Correctness verification happens BEFORE benchmarking in the experiment loop (step 8). If any check fails, DISCARD immediately — do not proceed to benchmarking.
## Why Java Correctness Is Harder Than It Looks
Java has several language features that make behavior verification non-trivial:
- **Reference equality vs value equality**: `==` compares memory addresses for objects, not content. Two objects with identical fields are `!=` unless they are literally the same object.
- **Mutable method parameters**: Java passes object references by value — methods can (and often do) modify the objects passed to them. An optimization that stops mutating a parameter changes behavior for every caller.

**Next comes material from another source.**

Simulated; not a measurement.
{"formula": "Rb6AmO6", "space_group": "R-3", "property": "electric field gradients and quadrupole couplings", "method": {"name": "r²SCAN", "program": "dft", "known_error": "In our tests on 74 crystals, none a known magnet or with a U, 83 quadrupole couplings lay typically 10% from the measured ones, but small ones can be far off, and in four salts with nearly degenerate d orbitals Fe's Mössbauer splittings were mostly 1.6 to 3 times too large."}, "notes": ["The gradients are for atoms at rest. Vzz is the tensor's principal value of largest size. A coupling is the size of eQVzz/h, for the isotope's tabulated quadrupole moment Q (Stone, IAEA, INDC(NDS)-0833, 2021).", "Spin–orbit coupling is left out, which can move the gradients at and beside Am. In our tests it moved some heavy elements' by next to nothing, and Bi's in Bi₂Se₃ by over half.", "The remaining notes are on the crystal's structure and ground state.", "Nearly all the compounds of Am from which the hull is built are copies of like elements' compounds, so a missing competing phase is likelier than usual.", "A partly filled 5f shell has several states in r²SCAN, and a calculation can end in one that is up to 0.1 eV per atom above the lowest, with another gap and another ranking of the magnetic orders. In our tests against measurement, r²SCAN bound trivalent americium too weakly, by about 0.8 eV for each Am atom, and tetravalent by 0.4. So it can make americium divalent where it really isn't.", "r²SCAN puts the filled 5f levels of americium too high and the empty ones too low, so the real gap may be much wider than r²SCAN's, as it was by 1.5 to 2 eV in our tests of three dioxides.", "r²SCAN can choose the wrong magnetic order, or give one to a crystal that really has none."], "caution": "Some of these results are doubtful; see the notes after them.", "structure": {"cell": {"a": 10.466, "c": 8.835}, "sites": [["Rb", "18f", 0.0473, 0.2549, 0.6661], ["Am", "3a", 0, 0, 0], ["O", "18f", 0.0343, 0.1791, 0.1379]], "relaxed_in": "r²SCAN", "starting_structure": "a guess, made by putting other elements into another crystal's structure, with its cell estimated from like compounds, by learned potentials and a fit to DFT's volumes"}, "values": {"sites": {"Rb": {"Vzz_1e21_V_per_m2": -11.5, "asymmetry": 0.76, "Vzz_axis": "at 57° to its shortest bond (to O)", "isotope": "87Rb", "quadrupole_coupling_size_MHz": 37.1, "highest_NQR_line_MHz": 20.3}, "Am": {"Vzz_1e21_V_per_m2": null}, "O": {"Vzz_1e21_V_per_m2": 5.85, "asymmetry": 0.3, "isotope": "17O", "quadrupole_coupling_size_MHz": 3.62, "highest_NQR_line_MHz": 1.07}}}, "ground_state": {"method": "r²SCAN", "program": "dft", "energy_above_hull_meV_per_atom": 0, "magnetic_order": "ferromagnetic", "kind_of_order_is_decided_in_this_method": false}, "notes_on_the_results": {"notes": ["In 10²¹ V/m², Vzz comes out as +11.2 (asymmetry 0.99) at Am. That isn't given as a value, since the f shell may be partly filled, and this calculation can't be relied on for which of its orbitals are filled.", "The gradients are those of the magnetic state, whose order, uneven filling of the orbitals or slight distortion can give a site a gradient or an asymmetry that the structure's symmetry forbids. Where it makes a site's atoms differ, the largest is given. Vzz runs from −11.5 to −11.0 at Rb and from +5.18 to +5.85 at O. An NQR line leaves out the hyperfine field of that order, which would split it.", "Where the asymmetry is near 1, Vzz's sign and axis say little.", "The remaining notes are on the crystal's structure and ground state.", "The ground state's moments on americium are the spins alone, without the orbital moments that spin–orbit coupling brings. The real moments on americium, and their order, may be quite different, or they may vanish.", "The magnetic order is undecided, since the lowest states are too close to rank with confidence.", "A distortion to a lower symmetry strains the crystal by up to 0.3% and shifts atoms by up to 0.03 Å, which is averaged out in the structure that is given."]}, "run_times": {"this_property": ["r²SCAN single point with electric field gradients (13 atoms, 180 k-points, spin-polarised): 73 s on 16 vCPUs (Intel Xeon)."]}}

- **Checked exceptions as API contract**: Java method signatures declare which exceptions they throw. Changing the exception type — even to a "more correct" one — breaks callers that catch the original type.
- **Collection iteration order**: `HashMap` does not guarantee order. Code that depends on accidental HashMap ordering breaks when you switch to a different Map implementation.
- **Serialization contracts**: Objects that are serialized (JSON, Java serialization, protobuf) have implicit contracts about their structure. Changing internal collection types can change serialized output.
## Verification Checklist
### 1. Return Value Equivalence
Compare the return value of the original and optimized versions using deep equality, not reference equality.
**Method**: Run both versions with identical inputs. Compare outputs using:
- `.equals()` for types that override it correctly (String, Integer, collections, well-implemented domain objects)
- Serialization-based comparison (Kryo, JSON) for complex object graphs where `.equals()` may not be implemented
- Field-by-field comparison for objects without `.equals()` override
**Traps to check**:
- `equals()` not overridden: defaults to reference equality (`==`), which always returns false for different objects even with identical content
- `hashCode()` inconsistent with `equals()`: objects may be "equal" but behave differently in hash-based collections
- `Comparable.compareTo()` inconsistent with `equals()`: TreeMap/TreeSet behavior differs from HashMap/HashSet
**If the function returns void**: Skip return value comparison but verify all other checks (especially mutable parameter state and side effects).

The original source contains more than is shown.